• _WORK REQUEST_:
Using the article on the protests in support of Cristina Fernandez, answer the following questions.
1. In which Buenos Aires square did the demonstrators gather?
2. What majority does the Senate need in order to strip Ms Fernandez of her immunity?
3. Which speaker voiced the support of Venezuela's ruling United Socialist Party?

• _EXCERPT PROVIDED_:
________________________________________
SUPPORTERS of former Argentinian president Cristina Fernandez protested in Buenos Aires on Thursday night after she was detained for alleged treason.

Demonstrators took to the city’s Plaza de Mayo after Ms Fernandez was taken into custody over claims that she had covered up alleged Iranian government involvement in a 1994 car-bomb attack on the Argentinian Israelite Mutual Association that killed 86 people.

Ms Fernandez, who stood up to US “vulture fund” creditors when in office, faces up to 10 years in jail.

Federal Judge Claudio Bonadio said that the widow and successor of former president Nestor Kirchner could be held liable for “treason against the fatherland” and “aggravated cover-up” of the claimed involvement of five Iranian government officials in the terrorist act.

Judge Bonadio claimed that a memorandum of understanding with Iran signed by Ms Fernandez in 2013 contained an agreement not to investigate Tehran’s alleged role.

He asked the Senate to strip Ms Fernandez of her immunity, a decision that requires a two-thirds majority.

The former president, who was sworn in as a senator just last week, branded the charges an attack on democracy and the rule of law and said Judge Bonadio and President Mauricio Macri represented a “political and judicial organisation to persecute the opposition.

“From a legal point of view, this is a nonsense, an excess,” she told a press conference.

“These measures not only violate the rule of law but seek to cause personal and political harm to opponents, their career, their ideas.

“It has nothing to do with justice and democracy,” she insisted.

Ms Fernandez called the charges a “smokescreen” and said they had “no cause.”

Trade union federation CTEP leader and lawyer Juan Grabois called for protests “against the policy of repression and the persecution of opponents promoted by the government.”

Similar calls also came from the Milagro Sala Front, founded to defend the indigenous leader who was acquitted on Thursday, and her own Tupac Amaru association, which said: “Today they assassinated the rule of law.”

Venezuela’s ruling United Socialist Party also gave its support to Ms Fernandez, with National Constituent Assembly speaker Delcy Rodriguez saying: “We will not be quiet or frightened … They will not punish us nor provoke us.”
________________________________________
• _DATA FOR REVIEW_:
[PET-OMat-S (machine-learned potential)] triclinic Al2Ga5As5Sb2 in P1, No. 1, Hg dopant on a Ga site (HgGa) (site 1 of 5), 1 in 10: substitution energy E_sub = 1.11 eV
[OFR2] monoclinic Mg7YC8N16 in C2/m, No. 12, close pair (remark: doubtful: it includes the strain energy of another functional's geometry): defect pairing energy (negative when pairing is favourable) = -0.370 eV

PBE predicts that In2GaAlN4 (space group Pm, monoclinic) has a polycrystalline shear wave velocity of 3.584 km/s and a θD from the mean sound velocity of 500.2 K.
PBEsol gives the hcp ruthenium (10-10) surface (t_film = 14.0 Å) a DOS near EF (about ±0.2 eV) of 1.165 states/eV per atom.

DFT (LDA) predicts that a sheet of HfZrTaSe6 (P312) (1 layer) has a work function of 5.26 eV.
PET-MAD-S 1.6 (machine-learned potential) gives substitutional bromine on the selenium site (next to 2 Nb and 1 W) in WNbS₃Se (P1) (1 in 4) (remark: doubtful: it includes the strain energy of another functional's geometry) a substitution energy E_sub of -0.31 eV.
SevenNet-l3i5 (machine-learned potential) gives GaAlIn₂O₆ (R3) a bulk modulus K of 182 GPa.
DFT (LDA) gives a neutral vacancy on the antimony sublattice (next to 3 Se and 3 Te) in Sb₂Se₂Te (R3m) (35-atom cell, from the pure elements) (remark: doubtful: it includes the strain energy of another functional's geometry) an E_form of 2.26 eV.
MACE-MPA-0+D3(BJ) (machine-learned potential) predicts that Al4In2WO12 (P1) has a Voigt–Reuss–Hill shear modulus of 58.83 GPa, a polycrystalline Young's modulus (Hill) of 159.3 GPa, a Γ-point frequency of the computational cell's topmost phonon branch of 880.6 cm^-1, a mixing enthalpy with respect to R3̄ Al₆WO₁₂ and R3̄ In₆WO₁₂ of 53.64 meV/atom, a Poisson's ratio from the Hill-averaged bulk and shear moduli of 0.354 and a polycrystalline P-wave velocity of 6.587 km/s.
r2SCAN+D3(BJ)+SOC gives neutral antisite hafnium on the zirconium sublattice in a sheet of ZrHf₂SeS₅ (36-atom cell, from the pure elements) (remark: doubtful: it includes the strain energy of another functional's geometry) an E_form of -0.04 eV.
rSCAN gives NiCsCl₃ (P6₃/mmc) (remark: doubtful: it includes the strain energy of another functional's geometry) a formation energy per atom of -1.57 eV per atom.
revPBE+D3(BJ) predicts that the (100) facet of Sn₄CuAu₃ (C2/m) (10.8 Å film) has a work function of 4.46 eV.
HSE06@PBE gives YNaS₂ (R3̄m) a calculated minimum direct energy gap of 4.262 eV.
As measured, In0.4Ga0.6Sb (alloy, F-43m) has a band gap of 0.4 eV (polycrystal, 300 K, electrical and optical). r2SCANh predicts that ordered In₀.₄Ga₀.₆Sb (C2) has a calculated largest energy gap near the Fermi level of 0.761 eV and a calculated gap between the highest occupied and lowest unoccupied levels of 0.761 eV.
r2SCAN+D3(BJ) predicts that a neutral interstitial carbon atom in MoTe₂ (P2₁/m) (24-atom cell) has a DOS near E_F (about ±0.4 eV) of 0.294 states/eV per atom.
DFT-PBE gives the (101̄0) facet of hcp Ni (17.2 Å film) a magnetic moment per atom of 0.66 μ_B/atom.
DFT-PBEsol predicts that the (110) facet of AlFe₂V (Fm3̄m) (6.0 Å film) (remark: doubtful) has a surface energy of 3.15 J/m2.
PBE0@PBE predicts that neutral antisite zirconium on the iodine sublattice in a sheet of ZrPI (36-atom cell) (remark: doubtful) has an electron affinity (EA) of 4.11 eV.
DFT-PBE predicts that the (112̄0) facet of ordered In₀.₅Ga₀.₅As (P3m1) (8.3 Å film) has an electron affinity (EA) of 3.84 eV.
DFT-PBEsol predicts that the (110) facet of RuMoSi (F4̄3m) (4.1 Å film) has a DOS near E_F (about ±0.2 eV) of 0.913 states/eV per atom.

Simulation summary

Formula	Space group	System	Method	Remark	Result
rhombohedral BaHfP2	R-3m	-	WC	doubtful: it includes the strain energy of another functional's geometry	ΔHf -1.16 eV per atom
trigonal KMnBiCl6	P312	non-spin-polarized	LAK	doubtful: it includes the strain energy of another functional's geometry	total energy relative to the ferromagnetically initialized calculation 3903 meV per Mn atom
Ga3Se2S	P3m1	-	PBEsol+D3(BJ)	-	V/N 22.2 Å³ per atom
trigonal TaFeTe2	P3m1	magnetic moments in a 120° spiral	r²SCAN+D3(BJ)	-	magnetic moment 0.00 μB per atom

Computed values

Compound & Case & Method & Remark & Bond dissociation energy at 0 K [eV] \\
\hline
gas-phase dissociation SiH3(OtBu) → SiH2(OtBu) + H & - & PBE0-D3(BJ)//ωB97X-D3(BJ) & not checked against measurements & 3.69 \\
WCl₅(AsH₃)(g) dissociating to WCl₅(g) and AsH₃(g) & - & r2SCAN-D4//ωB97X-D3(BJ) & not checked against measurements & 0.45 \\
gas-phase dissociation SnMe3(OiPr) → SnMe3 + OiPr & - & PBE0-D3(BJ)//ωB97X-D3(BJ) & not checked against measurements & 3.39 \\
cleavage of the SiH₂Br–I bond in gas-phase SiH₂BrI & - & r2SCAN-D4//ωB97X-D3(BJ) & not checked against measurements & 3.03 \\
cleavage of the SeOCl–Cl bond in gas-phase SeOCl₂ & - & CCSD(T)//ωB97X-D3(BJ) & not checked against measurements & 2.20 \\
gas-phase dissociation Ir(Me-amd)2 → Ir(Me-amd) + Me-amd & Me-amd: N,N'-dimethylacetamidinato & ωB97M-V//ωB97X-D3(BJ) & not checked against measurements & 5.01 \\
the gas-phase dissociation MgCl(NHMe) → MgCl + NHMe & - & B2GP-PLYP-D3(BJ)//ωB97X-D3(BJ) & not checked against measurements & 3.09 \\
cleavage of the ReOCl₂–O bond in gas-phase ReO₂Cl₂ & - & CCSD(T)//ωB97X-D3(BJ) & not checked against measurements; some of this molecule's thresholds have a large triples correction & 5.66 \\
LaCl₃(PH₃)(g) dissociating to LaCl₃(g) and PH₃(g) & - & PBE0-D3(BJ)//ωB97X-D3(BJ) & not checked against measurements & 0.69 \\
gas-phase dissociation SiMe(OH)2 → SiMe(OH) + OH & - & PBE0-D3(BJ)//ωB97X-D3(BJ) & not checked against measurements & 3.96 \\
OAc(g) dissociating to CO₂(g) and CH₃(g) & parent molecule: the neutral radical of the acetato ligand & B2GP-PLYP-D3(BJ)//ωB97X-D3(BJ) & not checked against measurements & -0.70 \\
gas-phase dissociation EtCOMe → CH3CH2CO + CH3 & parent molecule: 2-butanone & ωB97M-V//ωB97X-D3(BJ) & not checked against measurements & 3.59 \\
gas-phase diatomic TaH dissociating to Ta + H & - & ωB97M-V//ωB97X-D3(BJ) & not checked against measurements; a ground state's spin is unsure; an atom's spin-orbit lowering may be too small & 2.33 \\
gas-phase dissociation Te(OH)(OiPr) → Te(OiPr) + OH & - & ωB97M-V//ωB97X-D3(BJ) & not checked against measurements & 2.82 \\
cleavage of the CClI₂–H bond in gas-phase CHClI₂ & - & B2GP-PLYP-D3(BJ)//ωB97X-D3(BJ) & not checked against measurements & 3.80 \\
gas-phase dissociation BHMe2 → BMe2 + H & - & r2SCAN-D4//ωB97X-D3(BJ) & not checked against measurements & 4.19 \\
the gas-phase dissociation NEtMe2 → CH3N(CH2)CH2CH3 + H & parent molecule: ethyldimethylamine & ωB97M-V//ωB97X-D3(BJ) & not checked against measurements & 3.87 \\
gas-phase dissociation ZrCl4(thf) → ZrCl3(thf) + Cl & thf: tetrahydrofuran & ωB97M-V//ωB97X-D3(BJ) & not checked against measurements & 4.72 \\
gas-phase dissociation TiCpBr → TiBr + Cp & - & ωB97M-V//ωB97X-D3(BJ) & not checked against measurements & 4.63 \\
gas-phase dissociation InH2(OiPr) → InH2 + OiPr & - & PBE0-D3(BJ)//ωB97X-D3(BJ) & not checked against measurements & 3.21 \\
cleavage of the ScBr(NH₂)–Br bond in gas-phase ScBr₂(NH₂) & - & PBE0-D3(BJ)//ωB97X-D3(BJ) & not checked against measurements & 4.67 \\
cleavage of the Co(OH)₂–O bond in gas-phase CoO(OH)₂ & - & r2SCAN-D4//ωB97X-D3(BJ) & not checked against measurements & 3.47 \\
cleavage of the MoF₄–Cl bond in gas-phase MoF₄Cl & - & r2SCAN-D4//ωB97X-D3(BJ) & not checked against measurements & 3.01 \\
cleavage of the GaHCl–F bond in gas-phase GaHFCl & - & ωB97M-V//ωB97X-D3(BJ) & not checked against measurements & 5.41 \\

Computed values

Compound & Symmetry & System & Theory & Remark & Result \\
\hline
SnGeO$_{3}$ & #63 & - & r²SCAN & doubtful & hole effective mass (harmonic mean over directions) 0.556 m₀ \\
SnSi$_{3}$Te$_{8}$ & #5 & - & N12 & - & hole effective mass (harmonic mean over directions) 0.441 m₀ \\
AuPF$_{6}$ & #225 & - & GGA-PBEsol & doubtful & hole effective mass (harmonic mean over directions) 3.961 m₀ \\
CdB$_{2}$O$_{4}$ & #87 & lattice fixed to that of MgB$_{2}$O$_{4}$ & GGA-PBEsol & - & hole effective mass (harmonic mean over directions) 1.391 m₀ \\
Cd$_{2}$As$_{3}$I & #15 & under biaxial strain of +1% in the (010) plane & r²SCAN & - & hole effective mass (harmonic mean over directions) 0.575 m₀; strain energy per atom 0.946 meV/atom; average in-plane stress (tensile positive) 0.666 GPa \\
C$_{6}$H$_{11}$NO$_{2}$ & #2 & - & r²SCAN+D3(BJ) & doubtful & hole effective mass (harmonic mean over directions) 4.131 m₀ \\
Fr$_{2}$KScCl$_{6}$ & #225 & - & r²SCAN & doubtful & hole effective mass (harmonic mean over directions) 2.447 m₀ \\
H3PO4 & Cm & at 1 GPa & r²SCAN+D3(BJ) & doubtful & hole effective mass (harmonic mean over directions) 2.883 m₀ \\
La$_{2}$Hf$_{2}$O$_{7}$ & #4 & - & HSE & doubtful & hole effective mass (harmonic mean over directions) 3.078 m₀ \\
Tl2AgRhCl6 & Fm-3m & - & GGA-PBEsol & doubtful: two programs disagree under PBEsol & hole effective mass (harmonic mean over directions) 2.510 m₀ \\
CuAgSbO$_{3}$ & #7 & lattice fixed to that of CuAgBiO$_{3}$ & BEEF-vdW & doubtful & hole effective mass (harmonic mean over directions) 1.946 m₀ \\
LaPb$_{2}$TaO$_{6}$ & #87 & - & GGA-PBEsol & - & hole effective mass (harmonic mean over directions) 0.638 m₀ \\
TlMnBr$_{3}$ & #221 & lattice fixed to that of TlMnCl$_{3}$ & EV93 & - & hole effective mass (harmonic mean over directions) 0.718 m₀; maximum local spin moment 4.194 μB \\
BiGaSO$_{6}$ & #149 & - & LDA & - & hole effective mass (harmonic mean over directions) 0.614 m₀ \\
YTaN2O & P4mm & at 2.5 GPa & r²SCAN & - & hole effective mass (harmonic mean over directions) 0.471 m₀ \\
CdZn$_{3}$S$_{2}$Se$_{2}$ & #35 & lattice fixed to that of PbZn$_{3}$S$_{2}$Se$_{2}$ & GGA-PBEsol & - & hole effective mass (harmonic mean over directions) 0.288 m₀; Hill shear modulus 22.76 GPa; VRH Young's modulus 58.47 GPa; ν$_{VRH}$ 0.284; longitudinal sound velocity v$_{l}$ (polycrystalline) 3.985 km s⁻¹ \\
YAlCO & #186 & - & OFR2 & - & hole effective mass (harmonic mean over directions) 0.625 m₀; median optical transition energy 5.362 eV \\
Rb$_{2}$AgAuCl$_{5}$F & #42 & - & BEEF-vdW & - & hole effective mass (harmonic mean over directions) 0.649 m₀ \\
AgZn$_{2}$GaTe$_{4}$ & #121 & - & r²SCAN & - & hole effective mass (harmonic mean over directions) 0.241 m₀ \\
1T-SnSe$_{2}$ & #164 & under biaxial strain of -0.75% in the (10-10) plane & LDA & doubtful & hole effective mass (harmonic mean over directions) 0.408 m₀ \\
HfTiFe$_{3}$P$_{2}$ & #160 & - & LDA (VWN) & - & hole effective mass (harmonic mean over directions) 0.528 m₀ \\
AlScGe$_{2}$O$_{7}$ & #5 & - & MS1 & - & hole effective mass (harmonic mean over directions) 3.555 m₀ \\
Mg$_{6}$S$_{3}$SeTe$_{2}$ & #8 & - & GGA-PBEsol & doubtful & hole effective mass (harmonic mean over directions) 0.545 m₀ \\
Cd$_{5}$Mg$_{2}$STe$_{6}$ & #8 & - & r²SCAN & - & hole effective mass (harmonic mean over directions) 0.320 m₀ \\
________________________________________
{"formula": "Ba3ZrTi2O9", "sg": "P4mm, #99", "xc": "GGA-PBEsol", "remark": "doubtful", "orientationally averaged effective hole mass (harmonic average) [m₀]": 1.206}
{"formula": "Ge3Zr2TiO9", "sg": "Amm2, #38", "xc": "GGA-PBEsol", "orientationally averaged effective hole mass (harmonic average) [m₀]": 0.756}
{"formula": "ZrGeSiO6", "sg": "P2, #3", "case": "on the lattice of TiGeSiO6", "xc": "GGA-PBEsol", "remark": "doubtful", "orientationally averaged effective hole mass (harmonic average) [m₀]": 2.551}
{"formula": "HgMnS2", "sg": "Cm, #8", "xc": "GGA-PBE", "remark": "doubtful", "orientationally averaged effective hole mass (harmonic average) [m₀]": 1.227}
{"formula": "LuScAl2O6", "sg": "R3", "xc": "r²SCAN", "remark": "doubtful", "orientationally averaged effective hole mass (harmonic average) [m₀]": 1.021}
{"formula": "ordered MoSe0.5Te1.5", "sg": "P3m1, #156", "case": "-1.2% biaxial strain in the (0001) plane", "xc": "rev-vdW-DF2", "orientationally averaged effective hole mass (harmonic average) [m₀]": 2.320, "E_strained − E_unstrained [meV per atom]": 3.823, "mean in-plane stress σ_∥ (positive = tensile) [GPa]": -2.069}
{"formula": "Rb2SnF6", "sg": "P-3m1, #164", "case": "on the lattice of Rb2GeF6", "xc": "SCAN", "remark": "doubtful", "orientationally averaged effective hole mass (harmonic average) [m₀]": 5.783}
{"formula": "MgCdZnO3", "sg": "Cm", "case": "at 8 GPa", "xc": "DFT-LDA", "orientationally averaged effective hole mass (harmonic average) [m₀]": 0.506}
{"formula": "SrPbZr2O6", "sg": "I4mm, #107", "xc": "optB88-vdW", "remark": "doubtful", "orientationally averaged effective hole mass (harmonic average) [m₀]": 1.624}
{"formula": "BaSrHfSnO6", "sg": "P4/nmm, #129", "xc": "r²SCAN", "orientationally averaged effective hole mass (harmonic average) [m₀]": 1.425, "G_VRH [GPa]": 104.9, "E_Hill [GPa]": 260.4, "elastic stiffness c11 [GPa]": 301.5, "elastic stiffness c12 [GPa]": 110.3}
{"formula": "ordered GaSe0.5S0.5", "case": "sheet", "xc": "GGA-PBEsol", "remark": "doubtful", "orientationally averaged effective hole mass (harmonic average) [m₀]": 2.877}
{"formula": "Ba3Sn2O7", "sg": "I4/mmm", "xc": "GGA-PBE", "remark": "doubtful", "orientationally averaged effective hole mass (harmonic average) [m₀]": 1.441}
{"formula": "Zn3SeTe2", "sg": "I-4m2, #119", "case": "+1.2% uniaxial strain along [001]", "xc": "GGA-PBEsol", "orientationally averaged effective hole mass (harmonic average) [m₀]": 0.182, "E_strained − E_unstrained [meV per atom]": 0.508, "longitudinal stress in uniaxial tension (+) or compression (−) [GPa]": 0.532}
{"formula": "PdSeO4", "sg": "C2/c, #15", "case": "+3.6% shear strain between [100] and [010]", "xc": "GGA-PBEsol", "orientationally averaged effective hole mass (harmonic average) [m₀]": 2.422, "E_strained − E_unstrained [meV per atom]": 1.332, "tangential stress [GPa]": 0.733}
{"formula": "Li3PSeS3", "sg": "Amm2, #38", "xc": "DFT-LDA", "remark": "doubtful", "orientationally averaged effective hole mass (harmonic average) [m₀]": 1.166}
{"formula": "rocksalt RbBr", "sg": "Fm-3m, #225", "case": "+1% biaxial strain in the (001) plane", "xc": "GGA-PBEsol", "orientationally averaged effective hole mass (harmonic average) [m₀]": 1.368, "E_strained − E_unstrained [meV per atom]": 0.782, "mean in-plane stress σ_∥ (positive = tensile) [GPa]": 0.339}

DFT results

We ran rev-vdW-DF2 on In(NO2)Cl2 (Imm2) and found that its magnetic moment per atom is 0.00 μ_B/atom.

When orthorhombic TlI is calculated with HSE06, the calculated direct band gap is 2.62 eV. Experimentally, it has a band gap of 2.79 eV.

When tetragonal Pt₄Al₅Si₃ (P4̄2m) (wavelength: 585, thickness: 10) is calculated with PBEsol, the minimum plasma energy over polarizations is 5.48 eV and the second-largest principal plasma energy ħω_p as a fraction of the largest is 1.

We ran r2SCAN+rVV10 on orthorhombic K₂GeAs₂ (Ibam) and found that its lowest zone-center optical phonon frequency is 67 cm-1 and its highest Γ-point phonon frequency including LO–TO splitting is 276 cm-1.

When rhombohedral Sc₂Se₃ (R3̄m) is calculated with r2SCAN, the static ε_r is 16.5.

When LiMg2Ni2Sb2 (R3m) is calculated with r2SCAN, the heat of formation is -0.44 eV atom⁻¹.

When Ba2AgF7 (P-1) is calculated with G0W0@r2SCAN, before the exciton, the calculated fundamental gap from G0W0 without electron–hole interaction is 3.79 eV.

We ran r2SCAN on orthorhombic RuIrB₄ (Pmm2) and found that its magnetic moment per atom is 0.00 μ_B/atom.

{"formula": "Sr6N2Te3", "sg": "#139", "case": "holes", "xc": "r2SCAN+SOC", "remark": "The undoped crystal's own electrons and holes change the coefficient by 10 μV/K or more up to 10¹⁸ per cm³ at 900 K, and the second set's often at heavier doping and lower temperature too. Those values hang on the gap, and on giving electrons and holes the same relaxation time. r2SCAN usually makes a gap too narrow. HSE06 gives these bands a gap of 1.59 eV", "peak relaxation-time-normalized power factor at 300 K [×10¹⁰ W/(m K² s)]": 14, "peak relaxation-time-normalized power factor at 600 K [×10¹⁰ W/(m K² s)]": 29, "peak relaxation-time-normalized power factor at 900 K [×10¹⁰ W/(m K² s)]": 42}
________________________________________
• _ANSWER TO THE PROBLEM_:
1. The Plaza de Mayo.
2. A two-thirds majority.
3. Delcy Rodriguez, the National Constituent Assembly speaker.